Equivalent first order optimality conditions over Stiefel manifold

This post is a short summary of equivalent first order optimality conditions collected from several papers for the smooth optimization problem over Stiefel manifold. Throughout this post, we consider the optimization problem \( \min f(X) \), s.t. \( X \in \mathbf{St}(n,r) \), where \( X \in \mathbb{R}^{n \times r} \) and \( f \) is smooth. Let \( \nabla f(X) \) be the Euclidean gradient of \( f \) at \( X \). The following statements are equivalent:

\( X \) is a first-order stationary point of the problem.
\( \operatorname{grad} f(X) \triangleq \nabla f(X) - \frac{X}{2} (X^{\top}\nabla f(X) + \nabla f(X)^{\top}X) = 0 \) (by definition).
\( (I - XX^{\top}) \nabla f(X) = 0 \) and \( X^{\top} \nabla f(X) = \nabla f(X)^{\top}X \) (Gao et al. 2018).
\( \nabla f(X) - X \nabla f(X)^{\top}X = 0 \) (Wen and Yin 2013; Gao et al. 2018).
\( \nabla f(X) X^{\top} = X \nabla f(X)^{\top} \) (Wen and Yin 2013).
\(\nabla f(X) - X(2\rho \nabla f(X)^{\top} X + (1-2\rho) X^{\top} \nabla f(X) ) = 0\), where \(\rho > 0\) is a constant (Jiang and Dai 2015).

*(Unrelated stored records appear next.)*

DFT results

crystal	symmetry	method	remark	magnetization M [μ_B/atom]	expt.
triclinic copper tungstate	-	revPBE+D3	in its own antiferromagnetic order	0.0	-
GdNi	Cmcm	B3LYP	-	3.6	saturation moment per atom = 3.7 μB (bulk magnetization)
cubic Fe2VSn	Fm-3m, No. 225	r2SCAN+D3	in its own antiferromagnetic order	0.0	-
orthorhombic Sr2(VO)3(SeO3)5	Pnma, No. 62	PBE+U	in its own antiferromagnetic order	0.0	-
tetragonal TiAu2	I4/mmm, No. 139	HSE	-	0.0	-
tetragonal La5Si3	I4/mcm, No. 140	LAK	-	0.1	-
Th3Si2	P4/mbm	GGA-PBEsol	-	0.0	-
perovskite europium manganite	-	optB86b-vdW	-	0.6	-
β-iron monoboride	Pnma, No. 62	revTPSS	-	0.6	saturation moment per atom = 0.56 μB (extrapolated to 0 K)
L12 ScRh3	-	r2SCAN+D4	-	0.0	-
hexagonal MnPtGa	P63/mmc	revPBE	in its own antiferromagnetic order	0.0	saturation moment per atom = 1.1 μB (single crystal, 2 K, SQUID-VSM magnetometry)
α-nickel(II) sulfide	-	GGA-PBEsol	-	0.0	-
titanium silicon carbide MAX phase	-	B3LYP	-	0.0	-
CeIr2	Fd-3m	GGA-PBEsol	-	0.0	-
CoGa2O4	Imma	HSE06+D3	in its own antiferromagnetic order	0.0	-
monoclinic MoF5 (molybdenum pentafluoride)	C2/m, No. 12	rVV10	-	0.0	-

Note that the above conditions implies that \( \nabla f(X)^{\top}X = X^{\top} \nabla f(X) \), that is, it is a necessary condition. When \( n = r \) (the feasible region is an orthogonal group), this condition becomes an equivalent condition.

References

Gao, Bin, Xin Liu, Xiaojun Chen, and Ya-xiang Yuan. 2018. “A New First-Order Algorithmic Framework for Optimization Problems with Orthogonality Constraints.” Siam Journal on Optimization 28 (1): 302–32. https://doi.org/10.1137/16M1098759.

Jiang, Bo, and Yu-Hong Dai. 2015. “A Framework of Constraint Preserving Update Schemes for Optimization on Stiefel Manifold.” Mathematical Programming 153 (2): 535–75. https://doi.org/10.1007/s10107-014-0816-7.

Wen, Zaiwen, and Wotao Yin. 2013. “A Feasible Method for Optimization with Orthogonality Constraints.” Mathematical Programming 142 (1-2): 397–434. https://doi.org/10.1007/s10107-012-0584-1.